I think I did not express myself properly.
Maybe it is good to keep in mind that the research I referenced is aimed at professional brewers that look at this from a different perspective. They want to see how long the flavour stays stable in a well packaged beer. (DO 20-30ppb)
And for them the most important conclusion from these studies is that maintaining cold temperatures (3C) between packaging and consumption is really important.
It is also very clear that keeping DO low for all beers and definitely these kind of beers is very important.
In all the brewers's podcasts and webinars I've been listening to/watching lately, "keep DO low" is always the answer when there's a question about how to maintain hop character in hoppy beers.
The way I understand the Barnette/Shellhammer study (check
the podcast talking about the study around 20:00) is that if you would purely look at a modeled equation for "rate of reduction in hoppy character":
(rate of reduction in hoppy character)= A*Temp^b*DO^c (with A, b and c being constants in your model)

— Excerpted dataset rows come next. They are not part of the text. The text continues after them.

Crystal & Symmetry & System & Method & Result & experimental value \\
\hline
magnesite (MgCO₃) & No. 167 & - & the RPA on formation and cohesion (on r2SCAN's orbitals) & cohesive energy in the random-phase approximation 5.41 eV atom⁻¹; RPA-calculated E_form -2.24 eV atom⁻¹ & cohesive energy = 2707.7 kJ/mol, or 5.6127 eV per atom (298.15 K, atomisation enthalpy at 298 K), formation enthalpy = -1095.8 kJ/mol (298 K) \\
pyrochlore In₂Ir₂O₇ & - & - & r2SCAN & bulk modulus B 217 GPa & - \\
Mg1 O3 Zr1 & No. 148 & - & HSE06 & computed band gap 6.23 eV & - \\
CaCuBi & F-43m & - & r2SCAN & net spin moment 0.00 μ_B/atom & - \\
B1 Fe6 Si2 & No. 189 & - & r2SCAN & bulk modulus B 208 GPa & - \\
Al1 Hf2 Si2 & No. 55 & - & r2SCAN & modulus of rigidity (G) 81.8 GPa; Young modulus 206 GPa & - \\
Ge1 Ho1 Ni1(201) & No. 62 & no spin & r2SCAN & surface energy γ 1.50 J m-2 & - \\
Ge1 S1 Se1 & No. 14 & - & HSE06 & computed direct band gap 3.07 eV & - \\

,that then b>c, meaning that reducing temperature by an order of magnitude will have a bigger impact than reducing oxygen by an order of magnitude. (in the podcast Daniel Sharp mentions that the Barnette/Shellhammer study shows that DO is only of secondary importance compared to Temperature)
What makes this a bit misleading is that, in practice, it is a lot easier to reduce the temperature by an order of magnitude (30C -> 3C) then reducing the DO (300ppb -> 30ppb) by an order of magnitude, even more so for home brewers.
I also don't know how low we can get our DOs as home brewers. (maybe closer to 300ppb than 30ppb????)
What also makes this study more complicated to interpret is that the tasting panel notices a change in flavour, but analytically they don't really see a big reduction in monoterpene alcohols, and therefore they speculate in the conclusion that it might be more a case of staling compounds (produced by oxidation) masking the hoppy flavour compounds. (Maybe Thiols are affected by oxidation, but who knows?)
I think I also misinterpreted the Daniel Sharp presentation about flavour stability in IPAs, in that it was more about temperature vs time.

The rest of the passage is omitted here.